> _Work order_: Where the material below has a line containing "constant a 4.866", start repeating exactly, and keep going through the line containing "center (site 3", with no other lines.

> _The data_:

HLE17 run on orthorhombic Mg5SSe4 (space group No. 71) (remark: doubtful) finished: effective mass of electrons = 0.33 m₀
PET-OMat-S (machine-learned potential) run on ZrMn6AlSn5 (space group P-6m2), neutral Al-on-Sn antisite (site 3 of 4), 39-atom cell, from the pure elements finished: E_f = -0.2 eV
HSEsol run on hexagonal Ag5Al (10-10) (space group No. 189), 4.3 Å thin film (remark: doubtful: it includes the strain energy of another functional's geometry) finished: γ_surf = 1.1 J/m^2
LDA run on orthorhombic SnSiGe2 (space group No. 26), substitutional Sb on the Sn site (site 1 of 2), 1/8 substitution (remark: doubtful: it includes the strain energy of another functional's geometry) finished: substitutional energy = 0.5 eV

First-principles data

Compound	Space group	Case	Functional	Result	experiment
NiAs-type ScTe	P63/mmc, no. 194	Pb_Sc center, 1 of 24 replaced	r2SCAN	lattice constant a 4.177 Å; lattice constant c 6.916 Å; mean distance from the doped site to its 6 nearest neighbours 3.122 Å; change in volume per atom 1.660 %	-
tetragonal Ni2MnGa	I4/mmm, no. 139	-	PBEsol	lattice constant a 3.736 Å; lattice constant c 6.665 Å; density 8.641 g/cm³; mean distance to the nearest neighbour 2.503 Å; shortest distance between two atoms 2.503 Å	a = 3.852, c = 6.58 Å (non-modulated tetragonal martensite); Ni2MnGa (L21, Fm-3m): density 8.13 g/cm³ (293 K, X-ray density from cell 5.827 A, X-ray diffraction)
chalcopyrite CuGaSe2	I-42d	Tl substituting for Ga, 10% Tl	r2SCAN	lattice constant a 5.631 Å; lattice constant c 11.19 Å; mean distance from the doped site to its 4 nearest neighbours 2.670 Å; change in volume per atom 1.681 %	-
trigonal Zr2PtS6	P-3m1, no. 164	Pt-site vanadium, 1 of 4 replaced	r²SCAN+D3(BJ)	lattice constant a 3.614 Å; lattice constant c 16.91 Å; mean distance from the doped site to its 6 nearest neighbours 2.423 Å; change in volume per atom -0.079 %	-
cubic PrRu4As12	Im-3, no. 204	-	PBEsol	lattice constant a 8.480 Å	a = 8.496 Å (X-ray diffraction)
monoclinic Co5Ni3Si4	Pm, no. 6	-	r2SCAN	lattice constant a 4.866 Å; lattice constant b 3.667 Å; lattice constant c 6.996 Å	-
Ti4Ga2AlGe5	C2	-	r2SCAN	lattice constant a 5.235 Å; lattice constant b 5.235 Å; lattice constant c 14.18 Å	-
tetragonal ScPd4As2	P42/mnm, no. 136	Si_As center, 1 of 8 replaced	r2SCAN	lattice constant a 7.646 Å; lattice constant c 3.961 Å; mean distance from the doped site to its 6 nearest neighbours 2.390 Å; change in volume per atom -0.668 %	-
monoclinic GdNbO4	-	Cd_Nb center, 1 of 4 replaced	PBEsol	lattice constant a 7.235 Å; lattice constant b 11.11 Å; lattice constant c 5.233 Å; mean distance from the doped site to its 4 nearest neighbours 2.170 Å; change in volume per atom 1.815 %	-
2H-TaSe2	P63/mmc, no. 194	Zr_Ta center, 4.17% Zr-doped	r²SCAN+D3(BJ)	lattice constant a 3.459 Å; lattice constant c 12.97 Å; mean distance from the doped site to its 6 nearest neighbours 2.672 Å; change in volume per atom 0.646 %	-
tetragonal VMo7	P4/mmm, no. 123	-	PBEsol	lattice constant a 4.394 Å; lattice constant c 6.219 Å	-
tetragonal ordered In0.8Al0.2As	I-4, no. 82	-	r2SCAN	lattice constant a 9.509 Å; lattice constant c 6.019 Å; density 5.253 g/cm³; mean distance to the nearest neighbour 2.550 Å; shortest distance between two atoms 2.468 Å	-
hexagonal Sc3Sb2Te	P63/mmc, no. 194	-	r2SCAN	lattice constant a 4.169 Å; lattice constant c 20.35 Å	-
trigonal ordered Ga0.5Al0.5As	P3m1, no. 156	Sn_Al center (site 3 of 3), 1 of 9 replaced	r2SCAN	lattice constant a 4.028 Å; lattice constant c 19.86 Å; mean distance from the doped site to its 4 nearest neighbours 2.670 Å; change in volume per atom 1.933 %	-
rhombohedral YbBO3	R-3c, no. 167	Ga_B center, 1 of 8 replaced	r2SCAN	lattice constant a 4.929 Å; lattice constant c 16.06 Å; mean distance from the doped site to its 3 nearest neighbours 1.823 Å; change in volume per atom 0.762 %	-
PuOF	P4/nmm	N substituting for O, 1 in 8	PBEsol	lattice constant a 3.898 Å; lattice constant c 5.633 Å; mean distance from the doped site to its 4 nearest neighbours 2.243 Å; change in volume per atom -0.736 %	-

> _Response to the task_:
monoclinic Co5Ni3Si4	Pm, no. 6	-	r2SCAN	lattice constant a 4.866 Å; lattice constant b 3.667 Å; lattice constant c 6.996 Å	-
Ti4Ga2AlGe5	C2	-	r2SCAN	lattice constant a 5.235 Å; lattice constant b 5.235 Å; lattice constant c 14.18 Å	-
tetragonal ScPd4As2	P42/mnm, no. 136	Si_As center, 1 of 8 replaced	r2SCAN	lattice constant a 7.646 Å; lattice constant c 3.961 Å; mean distance from the doped site to its 6 nearest neighbours 2.390 Å; change in volume per atom -0.668 %	-
monoclinic GdNbO4	-	Cd_Nb center, 1 of 4 replaced	PBEsol	lattice constant a 7.235 Å; lattice constant b 11.11 Å; lattice constant c 5.233 Å; mean distance from the doped site to its 4 nearest neighbours 2.170 Å; change in volume per atom 1.815 %	-
2H-TaSe2	P63/mmc, no. 194	Zr_Ta center, 4.17% Zr-doped	r²SCAN+D3(BJ)	lattice constant a 3.459 Å; lattice constant c 12.97 Å; mean distance from the doped site to its 6 nearest neighbours 2.672 Å; change in volume per atom 0.646 %	-
tetragonal VMo7	P4/mmm, no. 123	-	PBEsol	lattice constant a 4.394 Å; lattice constant c 6.219 Å	-
tetragonal ordered In0.8Al0.2As	I-4, no. 82	-	r2SCAN	lattice constant a 9.509 Å; lattice constant c 6.019 Å; density 5.253 g/cm³; mean distance to the nearest neighbour 2.550 Å; shortest distance between two atoms 2.468 Å	-
hexagonal Sc3Sb2Te	P63/mmc, no. 194	-	r2SCAN	lattice constant a 4.169 Å; lattice constant c 20.35 Å	-
trigonal ordered Ga0.5Al0.5As	P3m1, no. 156	Sn_Al center (site 3 of 3), 1 of 9 replaced	r2SCAN	lattice constant a 4.028 Å; lattice constant c 19.86 Å; mean distance from the doped site to its 4 nearest neighbours 2.670 Å; change in volume per atom 1.933 %	-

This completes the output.